YOUR OBJECTIVE
In the forum thread excerpt, why is Chrome kept in a separate repo from Gmail?
(PAGE EXCERPT)
It's helping. Thanks.

thwoeriuowie3y ago· 2 in thread

Google's code may be a monorepo, but back when I was there you only ever 'checked' out particular projects for editing etc. It's a bit silly to talk about some aspects of Google separated from the whole dev env in there.

jsolson3y ago

With clients in the cloud (CitC) the natural/default is to have a complete view of Piper. No more narrowed clients/explicitly tracked subtrees.

jeffbee3y ago

And to be clear CitC is over a decade old, not some new thing.

gardenhedge3y ago· 2 in thread

I've never experienced a monorepo like Googles. How does it work? Are Chrome and Gmail in the same repo? I assume they're built separately and pushing code to one doesn't affect the other.

charcircuit3y ago

No, Chrome and Gmail are in different monorepos.

>How does it work?

Different projects are in different folders instead of different repos.

>I assume they're built separately and pushing code to one doesn't affect the other.

Yes, building or testing something only builds its dependencies.

tfsh3y ago

For GP, note Chrome is a special case because it's an open source-first project so it is not in the same repo as Gmail.

However products are in the same repo such a gmail, youtube, search (frontend, mobile, server, infra, etc), photos, maps, play, translate and literally thousands of other internal and external products and projects.
(End PAGE EXCERPT)
(INFORMATION SUPPLIED)
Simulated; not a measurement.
{"formula": "Cs3As2Cl9", "space_group": "P-3m1", "property": "relaxed structure and formation energy", "method": {"name": "r²SCAN+rVV10", "program": "dft", "known_error": "On compounds with a large volume per atom in our tests, it missed measured formation enthalpies by 0.06 eV per atom and volumes by 1.7% on average. Its competing phases and elements may have used any of our builds. Put on one zero, their energies agreed within 0.13 meV per atom in nine of ten, but about one magnetic run in fifty ended in another state."}, "notes": ["A learned potential took the relaxation's first steps, and DFT finished it. No distortion of lower symmetry was looked for, except any that an order of spins or orbitals brings, so the crystal may be unstable against one.", "The hull is built from a list of measured and predicted phases of these elements, in the same method. Most of those were relaxed by a learned potential and then loosely by DFT, which in a few left the potential's cell as it was.", "A label such as Cs1 counts that element's sites, in the structure's order.", "The formation energy is relative to bcc Cs, grey As and Cl₂ molecules.", "The gap of a halide in r²SCAN+rVV10 is typically 25 to 35% too narrow, by our tests."], "values": {"formation_energy_eV_per_atom": -1.607, "energy_above_hull_meV_per_atom": 0, "cohesive_energy_eV_per_atom": 3.05, "band_gap_eV": 2.65, "gap_is_direct": true, "least_direct_gap_eV": 2.65, "density_g_per_cm3": 3.49, "volume_Å3_per_atom": 29.49, "magnetic_order": "none", "dimensions_of_bonding": 3, "is_polar": false, "nearest_neighbours_Å": {"As–Cl": 2.34, "Cs–Cl": 3.58}, "neighbours": {"Cs1": "12 Cl (6 at 3.66 and 6 at 3.71 Å) [CsCl₁₂ cuboctahedron]", "Cs2": "12 Cl (3 at 3.58 and 9 at 3.66 Å) [CsCl₁₂ cuboctahedron]", "As": "6 Cl (3 at 2.34 and 3 at 2.69 Å)", "Cl1": "2 As at 2.69 Å (180° apart) and 4 Cs (2 at 3.58 and 2 at 3.66 Å)", "Cl2": "1 As at 2.34 Å and 4 Cs (3 at 3.66 and 1 at 3.71 Å)"}, "lowest_mixture_of_other_formulas": [{"formula": "Cs2AsCl5", "space_group": "I4mm", "share_of_atoms": 0.857, "formation_energy_eV_per_atom": -1.662, "structure_is_from": "Alexandria"}, {"formula": "AsCl3", "space_group": "P2_12_12_1", "share_of_atoms": 0.143, "formation_energy_eV_per_atom": -0.905, "structure_is_from": "the Materials Project"}], "energy_above_that_mixture_meV_per_atom": -53}, "structure": {"cell": {"a": 7.311, "c": 8.918}, "sites": [["Cs", "1a", 0, 0, 0], ["Cs", "2d", "1/3", "2/3", 0.3239], ["As", "2d", "1/3", "2/3", 0.8124], ["Cl", "3e", 0.5, 0, 0], ["Cl", "6i", 0.1782, 0.8218, 0.6697]], "relaxed_in": "r²SCAN+rVV10", "before_relaxation": {"source": "a calculated one from the Materials Project", "space_group": "P321", "cell": {"a": 7.568, "c": 9.139}, "sites": [["Cs", "1a", 0, 0, 0], ["Cs", "2d", "1/3", "2/3", 0.32], ["As", "2d", "1/3", "2/3", 0.8171], ["Cl", "3e", 0.4843, 0, 0], ["Cl", "6g", 0.1732, 0.8052, 0.6758]]}}, "notes_on_the_results": {"notes": ["The crystal's relaxation began in space group P321 with 14 atoms in the primitive cell, and ended within 0.03 Å of the higher symmetry of space group P-3m1.", "Through its 6 Cl, As shares corners with 3 As (As–Cl–As 180°). That count leaves out Cs.", "No other structure of this formula was found to lie lower.", "The relaxed crystal is itself among the listed phases, one built by analogy with a form of Cs₃Bi₂Cl₉.", "No moments survive from a start with parallel spins.", "The band gap is direct, at Γ."]}, "run_times": {"relaxation_and_ground_state": ["r²SCAN+rVV10 single point, 2 runs (14 atoms): 12 s (5×5×5 k-mesh) and 20 s (18 k-points, spin-polarised) on 4 vCPUs (AMD EPYC).", "r²SCAN+rVV10 relaxation (14 atoms, 18 k-points, 8 steps): 25 s on 4 vCPUs (AMD EPYC).", "r²SCAN+rVV10 single point with band energies (14 atoms, 36 k-points, bands at 24 k-points): 9 s on 16 vCPUs (AMD EPYC).", "r²SCAN+rVV10 single point with band energies, 2 runs (14 atoms, 36 k-points): 8 s (bands at 14 k-points) and 8 s (bands at 11 k-points) on 4 vCPUs (AMD EPYC).", "Together these used 7.3 vCPU-minutes."]}}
(End INFORMATION SUPPLIED)
EXERCISE RESULT
Chrome is an open source-first project.